In a criminal jury trial the presiding judicial officer shall not grant motions in limine against the defense except such as may be clearly required by statute.
In any jury trial a judicial officer shall support any of his or her statements, decisions, or instructions concerning what the law is or is not with supporting and dissenting reference documentation, and if any litigant objects to such statements, decisions, or instructions, the judicial officer shall provide an opportunity for opposing witnesses before the jury concerning points of law in dispute.
In writing any decision, a judicial officer shall clearly label and separate the findings, order, and commentary, to avoid any confusion.
In the final order or sentence of a trial, the judicial officer shall explicitly state which rights the exercise of which are disabled, the limits of such disabilities, what penalties or actions consistent with those disablements are imposed, and the officers who shall execute such impositions; and in any subsequent proceeding, a judicial officer shall not consider any right disabled that is not thus explicitly disabled.
A judicial officer shall not order any legal records or decisions to be sealed or unpublished unless doing so would severely impair the rights of a person or endanger the nation, and then only as required by statute.
In the construction of any constitution, statute or other rule, the judicial officer shall first exhaust textual, then structural, then historical evidence, before considering precedents of orders and findings, and to only cite commentary for the reasoning used and not treat it as though it were law superior to the text of a written constitution.
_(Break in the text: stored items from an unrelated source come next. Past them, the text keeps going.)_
Calculated results with some random noise added

approximate HSE06 predicts that a Ga atom occupying a Ge site paired with Ga at a Ge site in rutile GeO2 [P42/mnm] has a (0/-1) level measured from the valence band maximum of -0.01 eV.
approximate HSE06 predicts that the nearest-neighbour configuration of Si occupying one N site and the N monovacancy in beta-Si3N4 has a ε(+1/0) referenced to the valence band edge of 2.26 eV.
approximate HSE06 gives a Zn atom occupying an Al site paired with a H atom at an interstitial site in α-Al2O3 a +1/0 level, VBM-referenced of 0.47 eV.
approximate HSE06 gives the nearest-neighbour pair of one Zr atom in place of a host Y atom and a vacancy on the Y sublattice in bixbyite Y2O3 (remark: the host may rearrange around Zr_Y–v_Y(+1)) a +1/-2 level relative to the VBM of 1.62 eV.
approximate HSE06 gives Ge at an In site paired with a F atom at an interstitial site in bixbyite In2O3 (remark: Ge_In–F_i can rearrange into a lower defect) a (+1/0) level measured from the valence band maximum of 0.87 eV.
approximate HSE06 predicts that Mg at a site normally held by Hf and one Ta atom in place of a host Hf atom side by side in Hf0.5Zr0.5O2 in hafnia's polar orthorhombic form, with Hf and Zr in alternate (001) planes (remark: some electrons of Mg_Hf–Ta_Hf(-5) may be the host's own; Mg_Hf–Ta_Hf(-5) may not be converged) has a transition level above valence band (-2/-5) of 5.91 eV.
approximate HSE06 gives the N_O-H_i pair in hexagonal La2O3 a thermodynamic 0/-2 level above the valence band of 4.44 eV.
approximate HSE06 predicts that Al in place of one Si atom next to substitutional N on the O sublattice in α-quartz SiO2 has a +1/0 charge-state transition energy above the VBM of 1.36 eV.
approximate HSE06 predicts that a single N vacancy immediately neighbouring one Zr atom in place of a host Al atom in wurtzite AlN [P63mc] has a 0/-1 level relative to the VBM of 4.2 eV.
approximate HSE06 predicts that the O vacancy paired with the O vacancy in hafnon, HfSiO4 has a -3/-4 ionization level above the VBM of 7.08 eV.
approximate HSE06 predicts that the first-neighbour pair formed by one N atom in place of a host B atom and Be on the B sublattice in h-BN [P63/mmc] has an energy of the +1/0 transition above the valence band top of 1.84 eV.
approximate HSE06 gives Zn substituting for Si paired with an extra, interstitial H atom in diamond cubic Si [Fd-3m] (remark: at or just beyond a band edge in HSE06) a (+1/0) level measured from the valence band maximum of -0.26 eV.
approximate HSE06 gives Si on Ga's site next to interstitial N in wurtzite GaN [P63mc] a transition level for +2/+1 relative to the VBM of 0.8 eV.
approximate HSE06 predicts that substitutional Ti on the W sublattice in bulk 2H-WS2 has a E(0/-1) − E_VBM of 0.56 eV.
approximate HSE06 gives a nearest-neighbor pair of a V_O vacancy and substitutional Li on the Mg sublattice in MgO [Fm-3m] a transition level above valence band (0/-1) of 5.13 eV.
approximate HSE06 predicts that a single Si atom replacing Ga adjacent to Mg substituting for Ga in β-Ga2O3 has a (+1/0) level measured from the valence band maximum of 0.6 eV.
approximate HSE06 predicts that N on O's site next to interstitial Li in monoclinic HfO2 [P21/c] has a transition level for +2/0 relative to the VBM of 2.14 eV.
approximate HSE06 gives Y on Ca's site next to interstitial H in CaF2 [Fm-3m] (remark: Y_Ca–H_i(+2) is lower with its parts further apart) a (+2/0) level measured from the valence band maximum of 5.06 eV.
approximate HSE06 gives a vacancy of Zn next to a vacancy of Zn in wurtzite ZnO [P63mc] (remark: the host may rearrange around v_Zn–v_Zn(-1)) a transition level above valence band (-1/-3) of 1.71 eV.
approximate HSE06 predicts that the H_i-H_i pair in 3C-SiC has a transition level above valence band (+2/0) of 1.31 eV.
approximate HSE06 gives a vacancy on the O sublattice adjacent to interstitial H in Si2N2O [Cmc21] (remark: the atom fills the vacancy) a thermodynamic charge transition level (+1/-1) from the valence band of 4.27 eV.
approximate HSE06 gives the In vacancy and substitutional S on the As site side by side in CuAu-I ordered InGaAs2 [P-4m2] (an ordered alloy) a ε(-1/-2) above the valence band maximum of 0.75 eV.
approximate HSE06 predicts that Al on the C site next to B on the C site in diamond has a thermodynamic +1/0 level above the valence band of -0.1 eV.
approximate HSE06 gives the nearest-neighbour pair of Zn occupying one In site and the Cd-on-In substitution in zinc-blende InP (remark: the host may rearrange around Cd_In–Zn_In(0); Cd_In–Zn_In(-1) may not be converged) a transition level above valence band (0/-1) of 0.33 eV.
approximate HSE06 predicts that Mg at a site normally held by Cu immediately neighbouring the V_O defect in cuprite (Cu2O) (remark: Mg_Cu–v_O(+1) has rearranged away from the named sites; Mg_Cu–v_O(0) has rearranged away from the named sites) has a ε(+1/0) − E_V of 1.62 eV.
approximate HSE06 predicts that a vacancy left by a missing O atom in the first coordination shell of Sc on the Zr sublattice in monoclinic ZrO2 [P21/c] (remark: at or just beyond a band edge in HSE06) has a -1/-2 level relative to the VBM of 5.67 eV.
approximate HSE06 gives substitutional O on the P site paired with the Cd-on-Ga substitution at nearest-neighbour distance in zinc-blende GaP a ε(0/-2) above the valence band maximum of 2.22 eV.
approximate HSE06 gives a single Li atom replacing Be and substitutional Li on the Be site side by side in α-BeO a ε(0/-1) referenced to the valence band edge of 1.01 eV.
approximate HSE06 predicts that Nb occupying one Ti site paired with a single Ti vacancy at nearest-neighbour distance in anatase TiO2 (remark: the host may rearrange around Nb_Ti–v_Ti(+1)) has a (+1/-3) level measured from the valence band maximum of 1.61 eV.
approximate HSE06 gives Ta at a site normally held by W directly beside an empty W lattice site in 2H-WSe2 (remark: Ta_W–v_W(-3) may not be converged) a E(-2/-3) − E_VBM of 1.34 eV.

In the construction of any constitution, statute or other rule, a judicial officer shall interpret a delegated power as narrowly, and a claimed right against the exercise of a delegated power as broadly, as the text, structure, and historical evidence shall allow, and on any judicial panel of multiple judicial officers, they shall agree to be unanimous to sustain a claimed power of government against a claimed right of a non-official against the exercise of such delegated power.
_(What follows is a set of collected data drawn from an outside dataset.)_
Estimated by a model fitted to DFT

## germanium, complex of substitutional Bi and a monovacancy (Bi_Ge–V_Ge)
estimated HSE06 results
pairing energy (energy released on pairing) for (Bi_Ge-V_Ge)^2- formed from Bi_Ge^1+ + V_Ge^3-: 1.64 eV

## ordered Hf0.5Zr0.5O2 (#7), complex of La at the Zr position and W at the Zr position (La_Zr–W_Zr), an ordered alloy
estimated HSE06 results
pairing energy (energy released on pairing) for (La_Zr-W_Zr)^0 formed from La_Zr^1- + W_Zr^1+: 0.35 eV

## bixbyite indium oxide (#206), complex of As at the In position and Cl at the O position (As_In–Cl_O)
ML-predicted HSE06 results
pairing energy (energy released on pairing) for neutral pair from neutral constituents: 0.52 eV

## rutile tin dioxide, complex of Se at the O position and the K interstitial (Se_O–K_i)
ML-predicted HSE06 results
pairing energy (energy released on pairing) for (Se_O-K_i)^5+ formed from Se_O^4+ + K_i^1+: -0.95 eV

## gallium arsenide, complex of Be at the Ga position and Mn at the Ga position (Be_Ga–Mn_Ga)
ML-HSE06 results
pairing energy (energy released on pairing) for (Be_Ga-Mn_Ga)^1- formed from Be_Ga^1- + Mn_Ga^0: 0.01 eV

## 2H-tungsten diselenide (#194), complex of I at the Se position and the Be interstitial (I_Se–Be_i)
surrogate HSE06 results
pairing energy (energy released on pairing) for (I_Se-Be_i)^2+ formed from I_Se^1+ + Be_i^1+: -0.56 eV

## m-zirconia, complex of Al at the Zr position and Te at the O position (Al_Zr–Te_O)
ML-HSE06 results
pairing energy (energy released on pairing) for neutral pair from neutral constituents: 2.75 eV

## hafnium oxide (#29), complex of F at the O position and La at the Hf position (F_O–La_Hf)
ML-predicted HSE06 results
pairing energy (energy released on pairing) for (F_O-La_Hf)^2+ formed from F_O^1+ + La_Hf^1+: 0.09 eV

## quartz (silica) (#154), complex of Li at the Si position and the Li interstitial (Li_Si–Li_i)
estimated HSE06 results
pairing energy (energy released on pairing) for (Li_Si-Li_i)^1- formed from Li_Si^2- + Li_i^1+: 3.32 eV

## α-alumina (#167), complex of B at the Al position and I at the O position (B_Al–I_O)
estimated HSE06 results
pairing energy (energy released on pairing) for (B_Al-I_O)^3- formed from B_Al^2- + I_O^1-: 2.55 eV

## 2H-tungsten disulfide (#194), complex of Cu at the W position and In at the W position (Cu_W–In_W)
ML-predicted HSE06 results
pairing energy (energy released on pairing) for (Cu_W-In_W)^1- formed from Cu_W^0 + In_W^1-: 0.38 eV

## silicon, complex of the vanadium interstitial and the vanadium interstitial
ML-estimated HSE06 results
pairing energy (energy released on pairing) for (vanadium_i-vanadium_i)^1+ formed from vanadium_i^0 + vanadium_i^1+: 1.26 eV

## 4H-silicon carbide, complex of In at the C position and interstitial C (In_C–C_i)
ML-HSE06 results
pairing energy (energy released on pairing) for (In_C-C_i)^1- formed from In_C^1- + C_i^0: 1 eV

## wurtzite ZnO (P63mc), Be on Zn's site next to Ca on Zn's site
estimated HSE06 results
pairing energy (energy released on pairing) for (Be_Zn-Ca_Zn)^1+ formed from Be_Zn^1+ + Ca_Zn^0: 0.32 eV

## gallium nitride, complex of In at the Ga position and K at the Ga position (In_Ga–K_Ga)
surrogate HSE06 results
pairing energy (energy released on pairing) for (In_Ga-K_Ga)^0 formed from In_Ga^0 + K_Ga^0: 0.07 eV

## hexagonal lanthanum oxide (#164), complex of I at the O position and Te at the O position (I_O–Te_O)
ML-HSE06 results
pairing energy (energy released on pairing) for (I_O-Te_O)^3+ formed from I_O^1+ + Te_O^2+: 0.68 eV

## HfSiO4 (I41/amd), Y on Hf's site next to interstitial F
estimated HSE06 results
pairing energy (energy released on pairing) for (Y_Hf-F_i)^2- formed from Y_Hf^1- + F_i^1-: -0.08 eV

## antiferrodistortive strontium titanate, complex of Re at the Sr position and a Sr-on-Ti antisite defect (Re_Sr–Sr_Ti)
ML-HSE06 results
pairing energy (energy released on pairing) for (Re_Sr-Sr_Ti)^2- formed from Re_Sr^0 + Sr_Ti^2-: 0.39 eV

## Si2N2O (Cmc21), As on O's site next to As on Si's site
ML-estimated HSE06 results
pairing energy (energy released on pairing) for p-type limit, EF = Ev: -0.5 eV

## hexagonal boron nitride, complex of Nb at the B position and Si at the B position (Nb_B–Si_B)
ML-HSE06 results
pairing energy (energy released on pairing) for (Nb_B-Si_B)^2- formed from Nb_B^1- + Si_B^1-: 0.92 eV

## C-type yttrium oxide, complex of the Fe interstitial and interstitial O (Fe_i–O_i)
surrogate HSE06 results
pairing energy (energy released on pairing) for (Fe_i-O_i)^1+ formed from Fe_i^1+ + O_i^0: 1.59 eV

## aluminum nitride, complex of P at the N position and Ti at the Al position (P_N–Ti_Al)
ML-HSE06 results
pairing energy (energy released on pairing) for (P_N-Ti_Al)^0 formed from P_N^0 + Ti_Al^0: 0.39 eV

## beta-gallium oxide (#12), complex of Mo at the Ga position and Se at the O position (Mo_Ga–Se_O)
surrogate HSE06 results
pairing energy (energy released on pairing) for neutral pair from neutral constituents: 0.16 eV

## 2H-molybdenum disulfide (#194), complex of Lu at the Mo position and a S vacancy (Lu_Mo–V_S)
surrogate HSE06 results
pairing energy (energy released on pairing) for (Lu_Mo-V_S)^2- formed from Lu_Mo^1- + V_S^1-: -0.2 eV

## aluminum arsenide, complex of F at the As position and Mg at the Al position (F_As–Mg_Al)
estimated HSE06 results
pairing energy (energy released on pairing) for (F_As-Mg_Al)^1+ formed from F_As^2+ + Mg_Al^1-: 1.65 eV

## C-type scandium oxide, complex of In at the Sc position and Sn at the Sc position (In_Sc–Sn_Sc)
ML-predicted HSE06 results
pairing energy (energy released on pairing) for neutral pair from neutral constituents: 0.02 eV

## magnesium oxide, complex of F at the O position and Sr at the Mg position (F_O–Sr_Mg)
surrogate HSE06 results
pairing energy (energy released on pairing) for n-type limit, EF = Ec: 0.61 eV

## wurtzite beryllium oxide, complex of In at the Be position and the C interstitial (In_Be–C_i)
ML-predicted HSE06 results
pairing energy (energy released on pairing) for (In_Be-C_i)^2+ formed from In_Be^1+ + C_i^1+: -0.44 eV

## gallium phosphide, complex of Cd at the Ga position and Y at the Ga position (Cd_Ga–Y_Ga)
ML-predicted HSE06 results
pairing energy (energy released on pairing) for EF = Ev + Eg/2: 0 eV

## rutile (titanium dioxide), complex of N at the O position and the K interstitial (N_O–K_i)
ML-predicted HSE06 results
pairing energy (energy released on pairing) for (N_O-K_i)^0 formed from N_O^1- + K_i^1+: 0.06 eV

In any dispute between an official claiming a delegated power and a non-official claiming a right against the exercise of such claimed power, a judicial officer shall accord the benefit of the doubt to favor the non-official, and the challenged official shall be required to prove his lawful authority for his actions by an unbroken logical chain of authority leading back to a constitution, lacking which the judicial official shall stay the execution of such power, unless a public emergency shall require it.
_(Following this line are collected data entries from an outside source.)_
Estimated by a model fitted to DFT

crystal & theory & remark & result \\
\hline
titanium aluminide (101)/boron oxide (01$\bar{1}$1) stack & ML-predicted r2SCAN+rVV10 & this method failed a lab check: a work of adhesion's change between two substrates & work of separation (WoS) 0.62 J/m^2 \\
LaCu$_{2}$(10$\bar{1}$1) on SRO(100) & ML-predicted r2SCAN+rVV10 & - & work of interfacial separation 3.19 J/m^2 \\
I41/amd Mo2N(001) on Pmmn Cu3Al(021) & ML-predicted r2SCAN+rVV10 & - & work of interfacial separation 2.78 J/m^2 \\
Ca(001) on CaMoO4(001) (scheelite structure) & ML-predicted r2SCAN+rVV10 & this method failed a lab check: a work of adhesion's change between two substrates & work of separation (WoS) 1.39 J/m^2 \\
titanium(0001)/niobium pentoxide (111) stack & ML-predicted r2SCAN+rVV10 & this method failed a lab check: a work of adhesion's change between two substrates & work of separation (WoS) 3.82 J/m^2 \\
LiZn(100) on lithium fluoride (100) & ML-predicted r2SCAN+rVV10 & this method failed a lab check: work of separation & work of interfacial separation 0.41 J/m^2 \\
zinc oxide (11$\bar{2}$0) on MgBe$_{2}$N$_{2}$(0001) & ML-predicted r2SCAN+rVV10 & - & work of interfacial separation 1.79 J/m^2 \\
molybdenum phosphide (10$\bar{1}$1) on SrZnF$_{4}$(101) & ML-predicted r2SCAN+rVV10 & this method failed a lab check: work of separation & work of interfacial separation 1.12 J/m^2 \\
Pd$_{3}$S(001) on SiC$_{2}$N$_{4}$(110) & ML-predicted r2SCAN+rVV10 & this method failed a lab check: work of separation & work of interfacial separation 0.33 J/m^2 \\
hafnium(10$\bar{1}$1) on hexagonal gallium nitride (0001)B & ML-predicted r2SCAN+rVV10 & this method failed a lab check: work of separation & work of interfacial separation 4.25 J/m^2 \\
lanthanum(111)/tantalum disilicide (10$\bar{1}$1) stack & ML-predicted r2SCAN+rVV10 & this method has passed no lab check, and failed one on pairs that react & work of separation (WoS) 2.84 J/m^2 \\
Hf$_{5}$Te$_{4}$(110) on Zr$_{5}$Te$_{4}$(110) & ML-predicted r2SCAN+rVV10 & - & work of interfacial separation 1.36 J/m^2 \\
FeNi$_{3}$(110) on tungsten mononitride (10$\bar{1}$0) & ML-predicted r2SCAN+rVV10 & - & work of interfacial separation 3.02 J/m^2 \\
lanthanum oxybromide (001) on potassium zinc fluoride (110) & ML-predicted r2SCAN+rVV10 & - & work of interfacial separation 0.63 J/m^2 \\
molybdenum diboride (01$\bar{1}$2) on cadmium bromide (0001) [4H polytype] & ML-predicted r2SCAN+rVV10 & this method failed a lab check: work of separation & work of interfacial separation 0.65 J/m^2 \\
niobium monoxide (100) on scandium trialuminide (100) & ML-predicted r2SCAN+rVV10 & - & work of interfacial separation 3.58 J/m^2 \\
CuZn(110) on LiYF4(101) (scheelite structure) & ML-predicted r2SCAN+rVV10 & this method failed a lab check: a work of adhesion's change between two substrates & work of separation (WoS) 0.38 J/m^2 \\
tantalum diarsenide (10$\bar{1}$) on niobium phosphide (001) & ML-predicted r2SCAN+rVV10 & - & work of interfacial separation 3.31 J/m^2 \\
titanium nitride (100) on boron suboxide (10$\bar{1}$1) & ML-predicted r2SCAN+rVV10 & this method failed a lab check: work of separation & work of interfacial separation 2.17 J/m^2 \\
thallium fluoride (001) on strontium zinc oxide (001) & ML-predicted r2SCAN+rVV10 & - & work of interfacial separation 1.38 J/m^2 \\
ditantalum nitride (10$\bar{1}$0) on barium hexafluorotitanate (10$\bar{1}$0) & ML-predicted r2SCAN+rVV10 & this method failed a lab check: work of separation & work of interfacial separation 1.15 J/m^2 \\
LiPd(10$\bar{1}$0) on gallium arsenide (100) & ML-predicted r2SCAN+rVV10 & this method failed a lab check: work of separation & work of interfacial separation 2.18 J/m^2 \\
Fm-3m LaMg3(110) on Pm-3n Nb3Sn(110) & ML-predicted r2SCAN+rVV10 & - & work of interfacial separation 2.85 J/m^2 \\
Pt$_{6}$Si$_{5}$(001) on germanium(111) & ML-predicted r2SCAN+rVV10 & this method failed a lab check: work of separation & work of interfacial separation 2.38 J/m^2 \\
Estimated by a model fitted to DFT

Within surrogate HSE06, Cd on Hf's site next to Si on Hf's site in baddeleyite-type HfO2 (remark: shallow levels aren't counted) is found to have a transition level above valence band (0/-1) of 1.26 eV.
Within ML-HSE06, a Hf_Al substitution next to an extra, interstitial nitrogen atom in theta-Al2O3 (remark: shallow levels aren't counted) is found to have a +2/+1 thermodynamic level (from VBM) of 1.43 eV.
Within ML-estimated HSE06, the Ge_Zn-Co_i pair in wurtzite ZnO (P63mc) (remark: shallow levels aren't counted) is found to have a transition level above valence band (+4/+3) of 0.59 eV.
Indium replacing a zirconium atom beside iron substituting for zirconium in monoclinic ZrO2 was studied in ML-HSE06 (remark: shallow levels aren't counted), where its ε(-1/-2) above the valence band maximum equals 1.51 eV.
A manganese interstitial beside chlorine replacing a carbon atom in 3C-SiC was studied in ML-estimated HSE06 (remark: shallow levels aren't counted), where its position of the +4/+3 level above the VBM equals 0.18 eV.
Within estimated HSE06, the first-neighbour pair formed by one Be atom in an interstitial position and substitutional Sb on the Mo site in bulk 2H-MoS2 (remark: shallow levels aren't counted) is found to have a transition level above valence band (+1/0) of 1.35 eV.
Within ML-predicted HSE06, the Be-on-Ga substitution next to a single As atom replacing Ga in zinc-blende GaAs (F-43m) (remark: shallow levels aren't counted) is found to have a +1/0 level, VBM-referenced of 0.71 eV.
C occupying one Si site directly beside the Sr_Si substitutional defect in low quartz (SiO2) was studied in estimated HSE06 (remark: shallow levels aren't counted), where its position of the -1/-2 level above the VBM equals 3.57 eV.
An interstitial N atom paired with Nb substituting for Ga at nearest-neighbour distance in β-Ga2O3 was studied in ML-HSE06 (remark: shallow levels aren't counted), where its 0/-1 ionization level above the VBM equals 4.04 eV.
The As_N-Ni_i complex in wurtzite AlN (P63mc) was studied in ML-HSE06 (remark: shallow levels aren't counted), where its 0/-1 ionization level above the VBM equals 5.4 eV.
Within ML-estimated HSE06, Lu substituting for Hf and substitutional Si on the Hf site side by side in Hf0.5Zr0.5O2 in hafnia's polar orthorhombic form, with Hf and Zr in alternate (001) planes (remark: shallow levels aren't counted) is found to have a ε(+1/0) − E_V of 0.63 eV.
An extra Fe atom between lattice sites next to one S atom in place of a host Si atom in diamond cubic Si was studied in ML-predicted HSE06 (remark: shallow levels aren't counted), where its transition level for +1/0 relative to the VBM equals 0.68 eV.
Substitutional Al on the Sn site adjacent to the Zr-on-Sn substitution in rutile SnO2 (P42/mnm) was studied in ML-HSE06 (remark: shallow levels aren't counted), where its transition level above valence band (+1/0) equals 0.37 eV.
Within ML-estimated HSE06, the S-on-O substitution and Al substituting for Ge side by side in quartz-type GeO2 (remark: shallow levels aren't counted) is found to have a thermodynamic 0/-1 level above the valence band of 2.87 eV.
Within estimated HSE06, a complex of a C_N substitution and Li replacing a Si atom in beta-Si3N4 (P63/m) (remark: shallow levels aren't counted) is found to have a (+1/0) level measured from the valence band maximum of 1.42 eV.
Within estimated HSE06, Sb on the C site paired with W in place of one C atom in C (Fd-3m) (remark: shallow levels aren't counted) is found to have a position of the +1/0 level above the VBM of 2.98 eV.
Within estimated HSE06, Cd at a Hf site paired with a Sr atom occupying a Si site in HfSiO4 (I41/amd) (remark: shallow levels aren't counted) is found to have a thermodynamic charge transition level (-3/-4) from the valence band of 3.42 eV.
The 1NN complex of Mg on the Zr sublattice with an empty Zr lattice site in zircon-type ZrSiO4 was studied in ML-predicted HSE06 (remark: shallow levels aren't counted), where its ε(-3/-4) − E_V equals 2.19 eV.
Within surrogate DFT-HSE06, the complex formed by an interstitial vanadium atom and an interstitial cobalt atom in wurtzite GaN (No. 186) (remark: shallow levels aren't counted) is found to have a (5+/4+) CTL above the VBM of 0.48 eV.
Within surrogate HSE06, Mg at a site normally held by B and substitutional C on the B site on neighbouring sites in hexagonal BN (remark: shallow levels aren't counted) is found to have a location of ε(0/-1) above the valence band edge of 4.92 eV.
Within ML-HSE06, the 1NN complex of Ba occupying one La site with C on the La sublattice in hexagonal La2O3 (remark: shallow levels aren't counted) is found to have a +1/0 level relative to the VBM of 0.97 eV.
Within ML-predicted HSE06, an In_Sr substitution next to substitutional Sn on the Sr sublattice in tetragonal SrTiO3 (I4/mcm) (remark: shallow levels aren't counted) is found to have a +3/+1 level, VBM-referenced of 2.6 eV.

A judicial officer shall not neglect to provide oyer and terminer for any petition for a writ of habeas corpus or quo warranto, and, except in times of public emergency when the courts are not open, shall treat any such petition as granted by default if oyer and terminer is not accorded within the time prescribed by statute, or within two days if it is not.
A judicial officer shall not deny standing to any person seeking private prosecution of a public right, even if such person has not yet suffered injury thereby, for declaratory or injunctive relief.
A judicial officer shall not deny access to a court or grand jury for private criminal prosecutions, except to provide that if there are multiple contenders for prosecution of the same case, the grand jury shall decide which contender shall prosecute by returning a bill of indictment to one and not to the others, and shall favor private criminal prosecutions in cases of public corruption.
I respectfully request consent to revise and extend this testimony in subsequent messages, based on any questions or comments raised during discussion.